Your instructions —
Go through the records line by line. Report how many lines contain "biaxial", with nothing else.

[[ Data supplied, beginning ]]

At the DFT (PBE) level, YMn2O4 (No. 15) (remark: not the ground state) shows a lattice constant a of 8.908 Å, a lattice constant b of 8.713 Å, a lattice constant c of 6.370 Å, a density of 4.735 g/cm³, a mean distance to the nearest neighbour of 2.021 Å and a β of the conventional cell of 131.8 °.
According to DFT (PBE), V7CrAs2P4 (Cmcm) has a lattice constant a of 3.269 Å, a lattice constant b of 13.39 Å and a lattice constant c of 17.49 Å.
According to DFT (PBE), ordered Sn0.0625Ge0.5625Si0.375 (No. 156) (-1.2% isotropic strain within the (0001) plane) has a lattice constant a of 3.976 Å, a lattice constant c of 26.60 Å, a density of 4.291 g/cm³, a mean distance to the nearest neighbour of 2.438 Å, a shortest distance from Sn to its first shell of neighbours of 2.557 Å and a longest distance from Sn to its first shell of neighbours of 2.623 Å.
At the DFT (PBE) level, Sc6AlInN8 (No. 10) (+1% [010] uniaxial strain) shows a lattice constant a of 5.515 Å, a lattice constant b of 3.222 Å, a lattice constant c of 10.46 Å, a density of 4.755 g/cm³, a mean distance to the nearest neighbour of 2.207 Å and a shortest distance from In to its first shell of neighbours of 2.261 Å.
According to DFT (PBE), AgAsO3 (No. 15) has a lattice constant a of 11.46 Å, a lattice constant b of 11.08 Å, a lattice constant c of 5.202 Å, a density of 4.833 g/cm³, a mean distance to the nearest neighbour of 1.809 Å and a β of the conventional cell of 106.4 °.
According to PBE+U, MgMnFeO4 (No. 31) has a lattice constant a of 10.33 Å, a lattice constant b of 5.268 Å and a lattice constant c of 5.760 Å.
At the DFT (PBEsol) level, ordered Ta0.5Nb0.5W (No. 12) shows a lattice constant a of 5.557 Å, a lattice constant b of 9.055 Å, a lattice constant c of 2.783 Å, a density of 16.17 g/cm³, a mean distance to the nearest neighbour of 2.772 Å and a β of the conventional cell of 109.7 °.
According to DFT (PBEsol), Cu2ZnSnS4 (I-42m) (+0.75% biaxial strain in the (110) plane) has a lattice constant a of 5.378 Å, a lattice constant c of 10.85 Å, a density of 4.652 g/cm³, a mean distance to the nearest neighbour of 2.307 Å, a shortest distance from Zn to its first shell of neighbours of 2.339 Å and a longest distance from Zn to its first shell of neighbours of 2.346 Å. When unstrained Cu2ZnSnS4 (kesterite, I-42m) is measured, a = 5.427, c = 10.848 Å (powder, X-ray diffraction) and the density is 4.567 g/cm³ (powder, X-ray density, X-ray diffraction).
At the DFT (PBEsol) level, Hf2ZrTiO8 (No. 21) (+3.6% isotropic strain within the (001) plane) shows a lattice constant a of 5.762 Å, a lattice constant b of 10.70 Å, a lattice constant c of 5.326 Å, a density of 6.311 g/cm³, a mean distance to the nearest neighbour of 2.012 Å and a shortest distance from Zr to its first shell of neighbours of 2.091 Å.
According to PBE+U, MnB2O4 (No. 15) has a lattice constant a of 9.733 Å, a lattice constant b of 5.877 Å, a lattice constant c of 4.491 Å and a β of the conventional cell of 107.9 °.
At the DFT (LDA) level, BaSrTi2O6 (BST 50/50) (No. 225) shows a lattice constant a of 7.792 Å, a density of 5.849 g/cm³ and a mean distance to the nearest neighbour of 2.110 Å.
According to DFT (PBE), NaSnP (No. 186) has a lattice constant a of 3.931 Å, a lattice constant c of 11.75 Å, a density of 3.647 g/cm³, a mean distance to the nearest neighbour of 2.742 Å, a shortest distance from Na to its first shell of neighbours of 2.967 Å and a longest distance from Na to its first shell of neighbours of 2.967 Å. As measured, it has a = 3.882, c = 11.68 Å (298 K, powder XRD).
According to DFT (PBEsol), TaNbO5 (No. 8) has a lattice constant a of 12.94 Å, a lattice constant b of 3.834 Å, a lattice constant c of 3.904 Å, a density of 6.066 g/cm³, a mean distance to the nearest neighbour of 1.883 Å and a β of the conventional cell of 90.50 °.
According to DFT (r2SCAN), AgCu (P4/mmm) (+3% uniaxial strain along [001]) (remark: doubtful: the k-mesh, or the interpolation on it, may be too coarse) has a lattice constant a of 2.743 Å and a lattice constant c of 3.867 Å.
According to DFT (PBEsol), Mg5CdO6 (No. 12) has a lattice constant a of 15.87 Å, a lattice constant b of 3.038 Å, a lattice constant c of 5.287 Å, a density of 4.559 g/cm³, a mean distance to the nearest neighbour of 2.111 Å and a β of the conventional cell of 109.4 °.
According to DFT (PBEsol), Sc6GaN7 (No. 71) (+0.5% isotropic strain within the (100) plane) has a lattice constant a of 3.135 Å, a lattice constant b of 4.489 Å, a lattice constant c of 22.00 Å, a density of 4.694 g/cm³, a mean distance to the nearest neighbour of 2.210 Å and a shortest distance from N to its first shell of neighbours of 2.175 Å.
According to DFT (PBE), ScInGa2O6 (No. 146) (+2% isotropic strain within the (0001) plane) has a lattice constant a of 5.385 Å, a lattice constant c of 13.79 Å, a density of 5.684 g/cm³, a mean distance to the nearest neighbour of 2.009 Å, a shortest distance from Ga to its first shell of neighbours of 1.975 Å and a longest distance from Ga to its first shell of neighbours of 2.180 Å.
According to DFT (PBE), Pb2SnSe3 (No. 164) (under an applied pressure of 1 GPa) has a lattice constant a of 4.330 Å, a lattice constant c of 10.62 Å, a density of 7.419 g/cm³, a mean distance to the nearest neighbour of 3.051 Å, a shortest distance from Pb to its first shell of neighbours of 3.080 Å and a longest distance from Pb to its first shell of neighbours of 3.086 Å.
According to DFT (PBEsol), Au5Sb (No. 155) (+0.8% isotropic strain within the (0001) plane) has a lattice constant a of 5.226 Å, a density of 16.80 g/cm³, a mean distance to the nearest neighbour of 2.870 Å, a shortest distance from Sb to its first shell of neighbours of 2.915 Å, a longest distance from Sb to its first shell of neighbours of 3.018 Å and a strain normal to the (0001) plane of -1.045 %.
According to DFT (PBEsol), Na3Hg (No. 225) (under an applied pressure of 6 GPa) has a lattice constant a of 7.001 Å, a density of 5.218 g/cm³, a mean distance to the nearest neighbour of 3.031 Å, a shortest distance from Na to its first shell of neighbours of 3.031 Å, a longest distance from Na to its first shell of neighbours of 3.031 Å and a change in volume of -21.40 %. Experimentally, Na3Hg (α, Na3As type, P63/mmc) at ambient pressure has a density of 3.56 g/cm³ (307 K, X-ray density from lattice parameters).
At the DFT (PBE) level, LaSc2SbO6 (No. 155) shows a lattice constant a of 5.757 Å, a lattice constant c of 13.97 Å, a density of 5.550 g/cm³ and a mean distance to the nearest neighbour of 2.143 Å.
According to DFT (PBEsol), PbGeCSi (Pm) (+1% biaxial strain in the (001) plane) has a lattice constant a of 6.794 Å, a lattice constant b of 3.202 Å, a lattice constant c of 8.148 Å, a density of 6.146 g/cm³, a mean distance to the nearest neighbour of 2.091 Å and a shortest distance from Ge to its first shell of neighbours of 2.370 Å.
At the DFT (PBEsol) level, ordered Sc0.5In0.5N (No. 25) shows a lattice constant a of 3.238 Å, a lattice constant b of 4.586 Å, a lattice constant c of 9.624 Å, a density of 6.547 g/cm³ and a mean distance to the nearest neighbour of 2.251 Å.
At the DFT (PBEsol) level, 6H-carborundum shows a lattice constant a of 3.081 Å, a lattice constant c of 15.12 Å, a density of 3.216 g/cm³, a mean distance to the nearest neighbour of 1.886 Å, a shortest distance from C to its first shell of neighbours of 1.885 Å and a longest distance from C to its first shell of neighbours of 1.895 Å. Experimentally, it has a = 3.08, c = 15.1 Å (6H, 300 K) and a density of 3.21 g/cm³ (6H, calculated from cell, X-ray).
At the DFT (PBE) level, Cu2InGaO4 (No. 58) (+1% isotropic strain within the (100) plane) shows a lattice constant a of 5.501 Å, a lattice constant b of 11.72 Å, a lattice constant c of 3.218 Å, a density of 6.014 g/cm³, a mean distance to the nearest neighbour of 1.932 Å and a shortest distance from Cu to its first shell of neighbours of 1.872 Å.
At the DFT (PBE) level, ordered W0.6Mo0.4 (No. 12) (+1% isotropic strain within the (010) plane) shows a lattice constant a of 13.24 Å, a lattice constant b of 4.450 Å, a lattice constant c of 2.779 Å, a density of 15.23 g/cm³, a mean distance to the nearest neighbour of 2.743 Å and a shortest distance from Mo to its first shell of neighbours of 2.742 Å.
At the PBE+D3(BJ) level, In3Se2S (Cm) (-1.5% biaxial strain in the (001) plane) shows a lattice constant a of 20.37 Å, a lattice constant b of 3.927 Å, a lattice constant c of 8.633 Å, a density of 5.327 g/cm³, a mean distance to the nearest neighbour of 2.586 Å and a shortest distance from In to its first shell of neighbours of 2.531 Å.
According to PBE+U, Sr5Mn2InO10 (No. 139) has a lattice constant a of 5.382 Å and a lattice constant c of 17.82 Å.
According to DFT (PBE), ordered Hf0.5Zr0.5O2 (No. 7) (+1.5% isotropic strain within the (100) plane) has a lattice constant a of 5.110 Å, a lattice constant b of 5.295 Å, a lattice constant c of 5.432 Å, a density of 7.649 g/cm³, a mean distance to the nearest neighbour of 2.093 Å and a shortest distance from O to its first shell of neighbours of 2.055 Å.
At the PBE+U level, Li2BaV2O7 (No. 63) shows a lattice constant a of 17.64 Å, a lattice constant b of 5.466 Å and a lattice constant c of 5.468 Å.
At the DFT (PBE) level, YScB2O6 (R-3) (+2% biaxial strain in the (0001) plane) shows a lattice constant a of 4.991 Å, a lattice constant c of 15.71 Å, a density of 3.696 g/cm³, a mean distance to the nearest neighbour of 1.563 Å, a shortest distance from Sc to its first shell of neighbours of 2.153 Å and a longest distance from Sc to its first shell of neighbours of 2.153 Å.
According to DFT (PBEsol), ordered Sn0.3125Ge0.6875 (No. 25) (-1.5% isotropic strain within the (010) plane) has a lattice constant a of 4.145 Å, a lattice constant b of 17.03 Å, a lattice constant c of 5.864 Å, a density of 5.587 g/cm³, a mean distance to the nearest neighbour of 2.501 Å and a shortest distance from Sn to its first shell of neighbours of 2.603 Å.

[[ Data supplied, end ]]

Solution for this exercise —
4